| WHAT YOU HAVE TO DO |
Two lines below mark the span: the one containing "Hf3Mn2Ru4Sc3 (space group" and the one containing "MoO4W (space group". Set down both, plus every line between, exactly as they stand, and nothing else.

[Saved entries]
=== Begin Enclosure ===
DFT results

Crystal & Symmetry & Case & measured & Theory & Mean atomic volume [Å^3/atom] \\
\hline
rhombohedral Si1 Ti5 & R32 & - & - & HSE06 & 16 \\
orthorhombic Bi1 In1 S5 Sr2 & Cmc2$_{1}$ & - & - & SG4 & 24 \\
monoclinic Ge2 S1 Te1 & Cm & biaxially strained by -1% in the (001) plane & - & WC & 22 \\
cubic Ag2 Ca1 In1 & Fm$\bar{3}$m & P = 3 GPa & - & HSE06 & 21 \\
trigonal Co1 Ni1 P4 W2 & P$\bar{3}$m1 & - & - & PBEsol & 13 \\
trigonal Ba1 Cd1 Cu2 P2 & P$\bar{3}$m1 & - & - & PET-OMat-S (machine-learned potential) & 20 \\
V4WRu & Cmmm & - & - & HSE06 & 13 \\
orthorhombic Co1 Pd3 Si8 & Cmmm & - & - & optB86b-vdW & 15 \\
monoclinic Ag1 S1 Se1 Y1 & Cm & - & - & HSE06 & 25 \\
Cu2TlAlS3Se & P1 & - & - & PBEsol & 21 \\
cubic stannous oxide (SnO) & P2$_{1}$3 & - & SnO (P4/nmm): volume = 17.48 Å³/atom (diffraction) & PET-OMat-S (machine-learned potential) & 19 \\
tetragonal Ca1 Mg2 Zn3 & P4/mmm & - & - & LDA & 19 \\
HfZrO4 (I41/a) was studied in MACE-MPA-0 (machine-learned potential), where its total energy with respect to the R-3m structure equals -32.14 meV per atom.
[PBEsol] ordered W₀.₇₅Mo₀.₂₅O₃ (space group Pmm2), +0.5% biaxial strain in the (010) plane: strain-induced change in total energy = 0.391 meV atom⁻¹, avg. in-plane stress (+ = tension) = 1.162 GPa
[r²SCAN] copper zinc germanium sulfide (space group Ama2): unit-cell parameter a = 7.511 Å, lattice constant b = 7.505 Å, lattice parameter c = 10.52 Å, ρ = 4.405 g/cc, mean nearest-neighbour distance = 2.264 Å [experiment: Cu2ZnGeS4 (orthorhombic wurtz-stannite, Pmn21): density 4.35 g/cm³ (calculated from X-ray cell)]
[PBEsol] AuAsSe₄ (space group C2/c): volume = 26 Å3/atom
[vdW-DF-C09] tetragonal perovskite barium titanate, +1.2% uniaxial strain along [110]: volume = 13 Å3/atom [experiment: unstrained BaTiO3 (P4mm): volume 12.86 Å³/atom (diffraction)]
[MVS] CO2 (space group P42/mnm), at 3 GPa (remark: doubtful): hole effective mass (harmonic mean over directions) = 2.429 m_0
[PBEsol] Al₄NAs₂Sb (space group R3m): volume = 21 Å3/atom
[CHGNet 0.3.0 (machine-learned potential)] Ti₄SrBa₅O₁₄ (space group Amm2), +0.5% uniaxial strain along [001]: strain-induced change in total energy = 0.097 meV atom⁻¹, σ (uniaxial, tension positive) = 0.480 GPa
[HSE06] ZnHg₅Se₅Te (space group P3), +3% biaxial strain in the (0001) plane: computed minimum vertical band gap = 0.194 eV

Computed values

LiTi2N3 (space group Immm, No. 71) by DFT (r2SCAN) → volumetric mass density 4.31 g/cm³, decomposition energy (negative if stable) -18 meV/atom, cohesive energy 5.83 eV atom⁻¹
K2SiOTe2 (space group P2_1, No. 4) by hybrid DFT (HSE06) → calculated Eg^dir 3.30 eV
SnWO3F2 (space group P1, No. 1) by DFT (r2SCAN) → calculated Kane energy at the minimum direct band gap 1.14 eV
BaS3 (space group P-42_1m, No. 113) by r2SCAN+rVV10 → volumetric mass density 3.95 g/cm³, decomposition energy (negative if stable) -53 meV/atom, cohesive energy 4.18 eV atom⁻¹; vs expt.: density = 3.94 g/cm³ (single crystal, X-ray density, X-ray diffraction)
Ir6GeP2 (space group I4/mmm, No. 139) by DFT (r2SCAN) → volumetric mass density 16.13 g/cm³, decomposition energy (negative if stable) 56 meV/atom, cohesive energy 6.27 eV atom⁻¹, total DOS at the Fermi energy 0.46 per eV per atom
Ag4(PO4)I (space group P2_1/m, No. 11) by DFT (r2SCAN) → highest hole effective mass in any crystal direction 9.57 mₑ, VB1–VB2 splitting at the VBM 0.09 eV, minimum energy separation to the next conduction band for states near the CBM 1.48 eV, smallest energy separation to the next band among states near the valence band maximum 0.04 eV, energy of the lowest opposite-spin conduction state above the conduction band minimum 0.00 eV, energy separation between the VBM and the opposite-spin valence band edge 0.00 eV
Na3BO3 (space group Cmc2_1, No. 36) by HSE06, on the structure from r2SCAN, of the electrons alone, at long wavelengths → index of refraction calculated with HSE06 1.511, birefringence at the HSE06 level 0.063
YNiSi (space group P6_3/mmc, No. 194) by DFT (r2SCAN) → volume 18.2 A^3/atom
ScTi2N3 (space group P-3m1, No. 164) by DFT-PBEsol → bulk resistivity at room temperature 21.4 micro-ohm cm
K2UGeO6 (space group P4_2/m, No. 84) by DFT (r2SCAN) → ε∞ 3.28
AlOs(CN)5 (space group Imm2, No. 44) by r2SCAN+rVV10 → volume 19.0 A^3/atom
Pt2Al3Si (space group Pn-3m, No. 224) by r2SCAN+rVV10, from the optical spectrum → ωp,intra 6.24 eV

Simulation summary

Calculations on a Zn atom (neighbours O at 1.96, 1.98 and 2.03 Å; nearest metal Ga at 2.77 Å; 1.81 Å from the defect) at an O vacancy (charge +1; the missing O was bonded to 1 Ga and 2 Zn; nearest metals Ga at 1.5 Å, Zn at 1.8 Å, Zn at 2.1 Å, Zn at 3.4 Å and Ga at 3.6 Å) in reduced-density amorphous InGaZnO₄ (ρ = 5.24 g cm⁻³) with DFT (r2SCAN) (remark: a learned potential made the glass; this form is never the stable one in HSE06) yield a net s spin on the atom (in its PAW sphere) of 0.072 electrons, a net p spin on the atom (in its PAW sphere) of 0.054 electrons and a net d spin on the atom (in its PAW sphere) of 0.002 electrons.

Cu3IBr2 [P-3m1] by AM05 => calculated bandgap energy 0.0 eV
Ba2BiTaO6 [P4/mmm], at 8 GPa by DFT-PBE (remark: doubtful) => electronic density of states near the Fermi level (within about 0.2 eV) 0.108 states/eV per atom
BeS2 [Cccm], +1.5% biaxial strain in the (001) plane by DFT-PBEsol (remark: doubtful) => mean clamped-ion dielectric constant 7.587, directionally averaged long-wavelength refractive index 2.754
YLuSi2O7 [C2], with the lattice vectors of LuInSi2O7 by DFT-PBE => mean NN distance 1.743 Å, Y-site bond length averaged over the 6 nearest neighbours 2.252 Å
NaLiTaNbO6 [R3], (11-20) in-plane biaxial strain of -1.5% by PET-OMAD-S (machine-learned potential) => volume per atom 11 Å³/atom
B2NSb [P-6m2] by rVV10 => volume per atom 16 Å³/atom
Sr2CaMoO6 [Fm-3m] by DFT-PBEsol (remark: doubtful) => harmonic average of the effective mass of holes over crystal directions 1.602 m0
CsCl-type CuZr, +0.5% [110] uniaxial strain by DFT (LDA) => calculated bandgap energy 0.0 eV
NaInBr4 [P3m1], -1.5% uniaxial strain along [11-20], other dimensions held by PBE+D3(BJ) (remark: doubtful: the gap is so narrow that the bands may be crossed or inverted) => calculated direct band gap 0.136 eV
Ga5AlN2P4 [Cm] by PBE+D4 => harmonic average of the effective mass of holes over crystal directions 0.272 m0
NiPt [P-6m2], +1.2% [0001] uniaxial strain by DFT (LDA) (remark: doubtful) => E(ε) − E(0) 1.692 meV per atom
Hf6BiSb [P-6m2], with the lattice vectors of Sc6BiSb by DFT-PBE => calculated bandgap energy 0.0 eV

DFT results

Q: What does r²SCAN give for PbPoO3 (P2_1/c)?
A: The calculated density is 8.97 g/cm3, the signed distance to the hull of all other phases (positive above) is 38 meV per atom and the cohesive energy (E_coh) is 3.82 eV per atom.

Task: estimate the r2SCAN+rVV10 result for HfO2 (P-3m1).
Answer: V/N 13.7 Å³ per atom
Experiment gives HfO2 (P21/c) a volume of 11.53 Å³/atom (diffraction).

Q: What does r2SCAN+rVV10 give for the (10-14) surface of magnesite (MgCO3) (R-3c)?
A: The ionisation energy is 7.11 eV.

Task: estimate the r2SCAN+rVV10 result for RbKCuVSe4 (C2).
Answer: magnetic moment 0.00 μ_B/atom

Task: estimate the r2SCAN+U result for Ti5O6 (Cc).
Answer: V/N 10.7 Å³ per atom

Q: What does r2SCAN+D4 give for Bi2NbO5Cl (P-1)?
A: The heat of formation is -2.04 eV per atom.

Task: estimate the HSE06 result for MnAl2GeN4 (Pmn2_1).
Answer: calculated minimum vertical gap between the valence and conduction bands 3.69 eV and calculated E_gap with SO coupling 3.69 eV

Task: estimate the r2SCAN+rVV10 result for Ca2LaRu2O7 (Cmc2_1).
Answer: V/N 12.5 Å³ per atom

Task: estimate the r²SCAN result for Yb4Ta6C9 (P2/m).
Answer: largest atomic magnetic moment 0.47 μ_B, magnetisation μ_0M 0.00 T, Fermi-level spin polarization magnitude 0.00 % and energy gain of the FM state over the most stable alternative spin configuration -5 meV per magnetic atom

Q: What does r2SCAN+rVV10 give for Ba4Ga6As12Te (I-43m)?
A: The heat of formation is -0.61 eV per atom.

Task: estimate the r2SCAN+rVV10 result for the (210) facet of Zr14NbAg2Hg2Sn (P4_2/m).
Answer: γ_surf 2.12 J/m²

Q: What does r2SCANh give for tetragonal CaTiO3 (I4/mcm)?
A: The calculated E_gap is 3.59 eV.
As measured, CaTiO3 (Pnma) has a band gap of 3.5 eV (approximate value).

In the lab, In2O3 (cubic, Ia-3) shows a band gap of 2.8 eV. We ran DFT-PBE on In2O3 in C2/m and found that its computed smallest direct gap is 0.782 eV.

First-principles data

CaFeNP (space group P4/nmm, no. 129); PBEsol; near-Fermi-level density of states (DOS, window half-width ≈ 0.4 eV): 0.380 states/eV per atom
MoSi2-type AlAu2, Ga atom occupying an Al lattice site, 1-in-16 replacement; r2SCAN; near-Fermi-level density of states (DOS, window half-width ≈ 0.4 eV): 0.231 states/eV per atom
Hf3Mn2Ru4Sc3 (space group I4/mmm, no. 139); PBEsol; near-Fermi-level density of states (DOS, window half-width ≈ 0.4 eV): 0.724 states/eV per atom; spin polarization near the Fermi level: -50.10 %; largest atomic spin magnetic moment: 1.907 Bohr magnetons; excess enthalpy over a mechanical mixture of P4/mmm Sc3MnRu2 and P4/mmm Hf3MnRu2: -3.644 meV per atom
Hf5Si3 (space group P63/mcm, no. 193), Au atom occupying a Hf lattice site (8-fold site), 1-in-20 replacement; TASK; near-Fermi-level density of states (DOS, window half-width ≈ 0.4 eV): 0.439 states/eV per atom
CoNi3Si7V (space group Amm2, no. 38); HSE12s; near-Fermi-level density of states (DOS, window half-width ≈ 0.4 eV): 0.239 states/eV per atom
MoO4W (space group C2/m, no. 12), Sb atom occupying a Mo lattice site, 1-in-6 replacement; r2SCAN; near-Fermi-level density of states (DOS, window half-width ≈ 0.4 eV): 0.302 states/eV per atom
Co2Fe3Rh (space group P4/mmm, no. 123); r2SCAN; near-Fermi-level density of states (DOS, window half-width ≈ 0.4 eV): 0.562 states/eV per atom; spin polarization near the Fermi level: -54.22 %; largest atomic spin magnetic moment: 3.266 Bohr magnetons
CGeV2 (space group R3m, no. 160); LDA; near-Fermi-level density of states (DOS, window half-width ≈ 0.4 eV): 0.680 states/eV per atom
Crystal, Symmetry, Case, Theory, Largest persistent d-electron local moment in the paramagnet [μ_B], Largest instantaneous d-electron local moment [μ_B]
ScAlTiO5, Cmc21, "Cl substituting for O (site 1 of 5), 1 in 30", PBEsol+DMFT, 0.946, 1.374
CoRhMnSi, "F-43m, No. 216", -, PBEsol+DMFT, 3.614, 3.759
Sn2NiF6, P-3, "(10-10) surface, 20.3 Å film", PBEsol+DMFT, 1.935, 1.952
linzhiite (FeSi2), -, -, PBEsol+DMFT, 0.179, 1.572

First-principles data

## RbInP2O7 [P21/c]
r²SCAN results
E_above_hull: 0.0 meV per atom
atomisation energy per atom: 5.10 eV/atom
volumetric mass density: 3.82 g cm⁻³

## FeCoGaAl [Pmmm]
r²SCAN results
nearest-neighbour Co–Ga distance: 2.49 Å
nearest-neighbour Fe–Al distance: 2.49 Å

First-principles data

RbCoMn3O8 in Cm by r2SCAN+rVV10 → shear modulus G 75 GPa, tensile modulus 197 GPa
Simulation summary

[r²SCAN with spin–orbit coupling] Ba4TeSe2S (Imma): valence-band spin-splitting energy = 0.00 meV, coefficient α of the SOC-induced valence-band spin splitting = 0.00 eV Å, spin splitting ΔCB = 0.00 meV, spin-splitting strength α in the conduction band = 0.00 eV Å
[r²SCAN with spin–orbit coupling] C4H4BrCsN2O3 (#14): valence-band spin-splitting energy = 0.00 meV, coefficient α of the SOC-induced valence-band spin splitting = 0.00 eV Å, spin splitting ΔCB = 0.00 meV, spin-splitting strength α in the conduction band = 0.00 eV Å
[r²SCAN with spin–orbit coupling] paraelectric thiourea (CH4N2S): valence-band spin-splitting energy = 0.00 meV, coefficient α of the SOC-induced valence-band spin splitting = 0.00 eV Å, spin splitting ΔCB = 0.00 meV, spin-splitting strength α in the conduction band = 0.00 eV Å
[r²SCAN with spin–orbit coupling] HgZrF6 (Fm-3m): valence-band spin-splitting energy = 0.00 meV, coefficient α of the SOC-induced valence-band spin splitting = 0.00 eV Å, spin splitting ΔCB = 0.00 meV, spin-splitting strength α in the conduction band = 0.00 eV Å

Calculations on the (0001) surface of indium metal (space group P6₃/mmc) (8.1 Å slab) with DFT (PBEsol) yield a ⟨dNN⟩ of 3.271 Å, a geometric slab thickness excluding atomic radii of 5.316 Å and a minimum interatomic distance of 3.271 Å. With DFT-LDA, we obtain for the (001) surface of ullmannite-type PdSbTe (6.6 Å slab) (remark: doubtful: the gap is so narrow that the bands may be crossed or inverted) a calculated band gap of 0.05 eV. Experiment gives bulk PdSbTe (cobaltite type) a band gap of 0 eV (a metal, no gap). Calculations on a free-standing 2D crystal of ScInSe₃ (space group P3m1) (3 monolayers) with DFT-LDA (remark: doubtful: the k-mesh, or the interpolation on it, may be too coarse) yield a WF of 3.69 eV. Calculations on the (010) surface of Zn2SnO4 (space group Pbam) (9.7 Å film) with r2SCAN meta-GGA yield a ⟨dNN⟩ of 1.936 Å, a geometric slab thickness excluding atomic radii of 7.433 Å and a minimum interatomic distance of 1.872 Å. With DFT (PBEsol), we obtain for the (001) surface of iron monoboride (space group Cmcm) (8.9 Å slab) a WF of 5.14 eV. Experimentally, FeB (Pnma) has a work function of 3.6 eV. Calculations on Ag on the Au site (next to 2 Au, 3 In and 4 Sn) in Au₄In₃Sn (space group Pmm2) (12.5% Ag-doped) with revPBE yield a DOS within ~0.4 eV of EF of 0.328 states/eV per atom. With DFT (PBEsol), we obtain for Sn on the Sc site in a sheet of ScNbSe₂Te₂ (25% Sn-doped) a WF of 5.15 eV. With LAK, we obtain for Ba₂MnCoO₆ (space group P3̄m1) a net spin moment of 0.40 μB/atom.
=== End Enclosure ===
| REPLY |
Hf3Mn2Ru4Sc3 (space group I4/mmm, no. 139); PBEsol; near-Fermi-level density of states (DOS, window half-width ≈ 0.4 eV): 0.724 states/eV per atom; spin polarization near the Fermi level: -50.10 %; largest atomic spin magnetic moment: 1.907 Bohr magnetons; excess enthalpy over a mechanical mixture of P4/mmm Sc3MnRu2 and P4/mmm Hf3MnRu2: -3.644 meV per atom
Hf5Si3 (space group P63/mcm, no. 193), Au atom occupying a Hf lattice site (8-fold site), 1-in-20 replacement; TASK; near-Fermi-level density of states (DOS, window half-width ≈ 0.4 eV): 0.439 states/eV per atom
CoNi3Si7V (space group Amm2, no. 38); HSE12s; near-Fermi-level density of states (DOS, window half-width ≈ 0.4 eV): 0.239 states/eV per atom
MoO4W (space group C2/m, no. 12), Sb atom occupying a Mo lattice site, 1-in-6 replacement; r2SCAN; near-Fermi-level density of states (DOS, window half-width ≈ 0.4 eV): 0.302 states/eV per atom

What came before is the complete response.